We shift the graph of #f(x)=\sqrt{x}# upwards by #\green q#.

The new function becomes \[f(x)=\sqrt{x}+\green q\]

Then the origin also shifts upwards by #\green q# and becomes equal #\rv{0, \green q}#.

Therefore the range of the function becomes equal to #\ivco{\green q}{\infty}#. The domain does not change.

We shift the graph of #f(x)=\sqrt{x}# to the right by #\blue p#.

The new function becomes \[f(x)=\sqrt{x-\blue p}\]

Then the origin also shifts to the right by #\blue p# and becomes equal to #\rv{\blue p, 0}#.

Therefore the domain of the function becomes equal to #\ivco{\blue p}{\infty}#. The range does not change.

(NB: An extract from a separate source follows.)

{"title": "GeH₄(g) → GeH₃* + H*, at the two atoms of one dimer (bare Si and bare Si) on Si₀.₇₅Ge₀.₂₅(001)-2×1", "sort": "dissociative adsorption", "process": "epitaxy on Si₀.₇₅Ge₀.₂₅ from the vapour, or its doping, pretreatment or contamination", "equation": "GeH₄(g) → GeH₃* + H*", "surface": "Si₀.₇₅Ge₀.₂₅(001)-2×1: rows of dimers, eight to a cell. It is clean. The site is the two atoms of one dimer (Si and Si), which are bare. In the equation, * marks a group on the surface.", "molecules": ["germane"], "series": [{"series": "dissociative adsorption, as the crystal changes (reaction: GeH₄(g) → GeH₃* + H*; face: (001)-2×1; cover of the other sites: none; site: the two atoms of one dimer)", "what_changes": "the crystal", "here": "Si₀.₇₅Ge₀.₂₅, at the two atoms of one dimer (bare Si and bare Si)"}, {"series": "dissociative adsorption, as the strain changes (reaction: GeH₄(g) → GeH₃* + H*; crystal: Si₀.₇₅Ge₀.₂₅; face: (001)-2×1; cover of the other sites: none; at the two atoms of one dimer (bare Si and bare Si))", "what_changes": "the strain", "here": "none"}, {"series": "dissociative adsorption, as the reaction changes (crystal: Si₀.₇₅Ge₀.₂₅; face: (001)-2×1; cover of the other sites: none; at the two atoms of one dimer (bare Si and bare Si))", "what_changes": "the reaction", "here": "GeH₄(g) → GeH₃* + H*"}], "method": {"slab": "The slab has 7 atomic layers, and was built at the weighted mean of the r²SCAN+rVV10 lattice constants of Si and Ge. Its atoms are in one fixed random arrangement, apart from the site's, and other arrangements would give other values. Its lowest two layers are held, as is the underside's ending of H. The top's reconstruction and cover were chosen, and weren't tested against others. For this record DFT relaxed all but the 64 held atoms of the slab's 144 (Ge₂₇Si₈₅H₃₂), in a periodic cell of 15.53 by 15.53 Å at 90° (2.41 nm²) that is 25 Å high.", "dft": "Plane-wave PAW DFT in our DFT code, with a cutoff of 510 eV (around which the plane waves fade out), the single k-point (0.25, 0.25), Gaussian smearing of 0.02 eV and a dipole correction. Each gas is one molecule in a box, at the same cutoff. Structures were converged on r²SCAN+rVV10's own forces, to 0.03 eV/Å unless a doubt says otherwise, by our optimiser, in which a learned potential only chooses the next point. Each energy is then a single point with a search for lower electronic states, magnetic ones included. The values in HSE06-D3(BJ), rev-vdW-DF2 and RPBE are such single points on r²SCAN+rVV10's structures, and not those methods' own minima or saddles. RPBE has no dispersion term, so can put a state that dispersion binds, as it does a large adsorbed molecule, far too high.", "search": "Paths were searched with the potential PET-MAD (PET-MAD-S 1.6, learned from r²SCAN without spin), with D3(BJ) added. From 2 choices of reacting atoms it relaxed 191 poses with the bonds half made, tried to climb from 5 of them to saddles, and drove the bonds from 20 other starts, and found 15 paths, repeats included. Some of those tries were on this slab with its other bare atoms of group IV capped by H, since the potential can let them catch the fragments. A saddle from there was only a first guess on the bare slab. 2 of the lowest paths were then tried in DFT. The record gives one that runs downhill from the gas if there is one, and otherwise the lowest, preferring those without side reactions. Each saddle has a negative curvature in DFT, and was followed down on both sides. A lower path, or another reaction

We multiply the graph of #f(x)=\sqrt{x}# by #\purple a# relative to the #x#-axis.

The new function becomes \[f(x)=\purple a \sqrt{x}\]

If #\purple a \gt 0#, the origin does not change. Domain and range also remain the same as with the old function.

When multiplying by #\purple a \lt 0# the function reverses. The origin and the domain remain the same, but the range becomes equal to #\ivoc{-\infty}{0}#.

If #\purple a =-1#, then we have a reflection across the #x#-axis of the old graph.